TEXT FOR ANALYSIS:
=======
WHITE PAPER

Optimize WAN and LAN Application Performance with TCP Express

Updated October 27, 2017
  • Share via AddThis

 

Overview

For enterprises delivering Internet and extranet applications, TCP/IP inefficiencies, coupled with the effects of WAN latency and packet loss, conspire to adversely affect app performance. The result? Inflated response times for applications, and significantly reduced bandwidth utilization efficiency (the ability to "fill the pipe").

F5's BIG-IP Local Traffic Manager provides a state-of-the-art TCP/IP stack that delivers dramatic WAN and LAN application performance improvements for your real-world network—not packet-blasting test harnesses that don’t accurately model actual client and Internet conditions.

This highly optimized TCP/IP stack, called TCP Express, combines several cutting-edge TCP/IP techniques and improvements in the latest RFCs. Numerous improvements and extensions developed by F5 minimize the effect of congestion and packet loss and recovery. Independent testing tools and customer experiences show TCP Express delivers up to a 2x performance gain for end users, and a 4x improvement in bandwidth efficiency with no change to servers, applications, or the client desktops.

Solution

TCP Express: F5's Optimized TCP Stack

F5's TCP Express is a standards-based, state of the art TCP/IP stack that leverages optimizations natively supported in various client and server operating systems, and optimizations that are not operating-system specific. F5's TCP/IP stack contains hundreds of improvements that affect both WAN and LAN efficiencies, including:

  • For high-speed LANs: F5's TCP stack quickly expands buffer sizes and detects low latency to manage congestion.
  • For low-speed WANs: F5's TCP stack detects client speed and estimates bandwidth to limit packet loss and recovery in the case of dropped packets.

At the heart of the BIG-IP Local Traffic Manager is the TMOS architecture that provides F5's optimized TCP/IP stack to all BIG-IP platforms and software add-on modules. These unique optimizations, which extend to clients and servers in both LAN and WAN communications, place F5’s solution ahead of packet-by-packet systems that can’t provide comparable functionality—nor can they approach these levels of optimization, packet loss recovery, or intermediation between suboptimal clients and servers.

The combination of F5's TMOS full proxy architecture and TCP Express dramatically improves performance for all TCP-based applications. Using these technologies, BIG-IP has been shown to:

  • Improve transfer rates for all connecting client types
    • 79% performance boost on average for broadband users
    • 35% performance boost on average for dial-up clients
  • Improve connection reliability for dial-up clients
    • 56% reduction on average in TCP/IP errors (mostly TCP timeouts)
=======
YOUR GOAL:
Using the white paper on TCP Express, answer the following briefly.
(a) On what date was the paper updated?
(b) Which architecture is said to be at the heart of the BIG-IP Local Traffic Manager?
(c) What average performance boost is reported for dial-up clients?

DATA PROVIDED:
=======
Relaxed structures: MnS

In MnS, every Mn atom was replaced by Mg, Fe or Cd. Each began in the structure of MnS, and the atoms and the lattice relaxed within its symmetry.

FeS (R-3m), spin-polarized, unstable to distortion according to a learned potential, relaxed in PBEsol (VASP):
{"group": "R-3m", "cell": {"a": 3.111, "c": 9.369}, "sites": [["Fe", "3a", 0, 0, 0], ["S", "3b", 0, 0, 0.5]]}

FeS (R-3m), spin-polarized, unstable to distortion according to a learned potential, relaxed in LDA (CP2K):
{"group": "R-3m", "cell": {"a": 3.097, "c": 9.231}, "sites": [["Fe", "3a", 0, 0, 0], ["S", "3b", 0, 0, 0.5]]}

FeS (R-3m), held on the lattice of MnS, spin-polarized, relaxed in PBEsol (VASP):
{"group": "R-3m", "cell": {"a": 3.573, "c": 8.653}, "sites": [["Fe", "3a", 0, 0, 0], ["S", "3b", 0, 0, 0.5]]}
=======
THE ANSWER:
(a) October 27, 2017
(b) The TMOS architecture
(c) 35%